Niceto
Alcalá Zamora
was
born in Spain in 1877. He became a lawyer and later became involved
in politics. As a result of his republican views he was jailed in
1930.
Alcalá
Zamora took part
in the successful revolution that led to Alfonso
XIII leaving
the country. He became the first president of the new Spanish Republic.
In the elections of February
1936, 34.3 per cent of the vote went to the Popular
Front, 33.2 per cent to the conservative parties and the rest
to regional and centre parties. This gave the Popular Front 271 seats
out of the 448 in the Cortes
and enabled them to form the government.
The Popular Front government
immediately upset the conservatives by releasing all left-wing political
prisoners. The government also introduced agrarian reforms that penalized
the landed aristocracy. Other measures included granting Catalonia
political and administrative autonomy.
As a result of these measures
the wealthy took vast sums of capital out of the country. This created
an economic crisis and the value of the peseta declined which damaged
trade and tourism. With prices rising workers demanded higher wages.
This led to a series of strikes in Spain.
In May 1936
Alcalá
Zamora was ousted
as president and replaced by the left-wing Manuel
Azaña.
Soon afterwards Spanish Army officers, including Emilio
Mola,
Francisco
Franco and José
Sanjurjo,
began plotting to overthrow the Popular Front government. This resulted
in the outbreak of the Spanish Civil War
on 17th July, 1936.
Alcalá
Zamora moved to
France. After the invasion of the German
Army he
went to Argentina. Niceto
Alcalá Zamora died
in 1949.
(1)
Edward
Knoblaugh,
Correspondent in Spain (1937)
Azana's government had
a difficult time maintaining order. There was a rash of strikes, violence,
church burnings and other disorders. Virtually all the news coming
out of Spain during my first nine months there dealt with these disorders.

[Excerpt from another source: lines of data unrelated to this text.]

Estimates, from a fitted model

Columns: ML-estimated lattice component of the thermal conductivity [W/(m K)]; ML-estimated Debye θ [K]; ML-estimated enthalpy of formation ΔH_f [eV atom⁻¹]; ML-estimated highest optical mode frequency [meV]; ML-estimated melting temperature [K]
Te3PAs = 0.58, 170, -0.03, 40.2, 662
La3LuGeAu = 1.4, 170, -0.67, 21.1, 1298
YSeO = 5.6, 310, -2.79, 63.7, 1768
Ca3BP3 = 3.4, 360, -1.00, 116, 1498
Nd3AgSnS7 = 1.1, 270, -1.66, 46.8, 1510
SiBiO3 = 2.6, 340, -2.22, 128, 1261
Mn0.08Nb0.86Co0.92Sb = 4.0, 340, -0.33, 35.5, 1606
LaLiSe2 [R3m] = 1.7, 230, -1.95, 31.7, 1574
TiSeO = 3.8, 300, -2.18, 72.0, 1490
Ge2Bi2S5 = 0.9, 220, -0.38, 40.1, 943
KMgS2 [I-4m2] = 1.9, 290, -1.40, 49.9, 1184
SiAg2HgTe4 [I-42m] = 0.37, 150, -0.13, 45.5, 912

Each day would see some new form of violence-some phase of industry
tied up or some blood spilled. Rex Smith, then bureau manager of the
Associated Press in Madrid, once quite appropriately remarked that
it might save us time and cable tolls if we had stereotyped forms
made for New York and referred to them by number in indicating repetitions
of violence.
The Azana government found
itself obliged to use strong measures to curb the disorders. One of
these incidents caused Azana's overthrow. Thirteen anarchists, having
barricaded themselves in
a cafe called Casa de Seis Dedos in the little village of Casas Viejas,
fired on the police. The head of the Casas Viejas constabulary asked
Madrid for instructions. The Ministry of Interior sent orders to the
effect that the place should be cleaned up: "we want neither
prisoners nor wounded." The police took these orders literally.
Not one of the thirteen escaped alive
The extreme Left took
up Casas Viejas as their war cry the thirteen men who had been killed
by police bullets became martyrs. Public opinion was so aroused that,
following Spanish tradition, it ended in reaction. The Right-Centre
coalition of the then unknown newspaperman, Jose Maria Gil Robles,
carried the November, 1933, elections in a
sweeping upset. Azana was ousted. Gil Robles, by virtue of heading
the largest parliamentary minority - the Popular Action group with
112 of the 473 Cortes votes - was first in line to succeed him. But
President Niceto Alcala Zamora, although a strong Catholic, did not
deem it wise to encourage a Right trend in parliament at that time.
Instead, he named Lerroux, the veteran, to the post of Premier.
(2)
Luis
Bolin, Spain, the Vital Years (1967)
Alcala Zamora was kicked out for dismissing the Cortes unconstitutionally,
though he had acted thus - not unwillingly - at the behest of those
who ejected him. Azana was elected his successor. No worthier candidate
for the Presidency of such a Republic could have been found. His most
unprincipled adherent, Casares Quiroga, was appointed Premier and
Minister of War. Other posts in the Cabinet were allotted to Republican
Left, Republican Union and Catalan Left, willing pawns of the Red
extremists, who, for the time being, directed operations from the
wings. Revolt broke out in a dozen towns, and outrages were committed
daily in Barcelona, Malaga, Saragossa, Granada, Bilbao and Seville.
In Madrid, a riot was caused by a preposterous rumour to the effect
that ladies who worked for social welfare had distributed poisoned
sweets to children. As a reprisal several churches were burnt and
three nuns and two other women, one of them of French nationality,
were assaulted and almost lynched by an infuriated mob.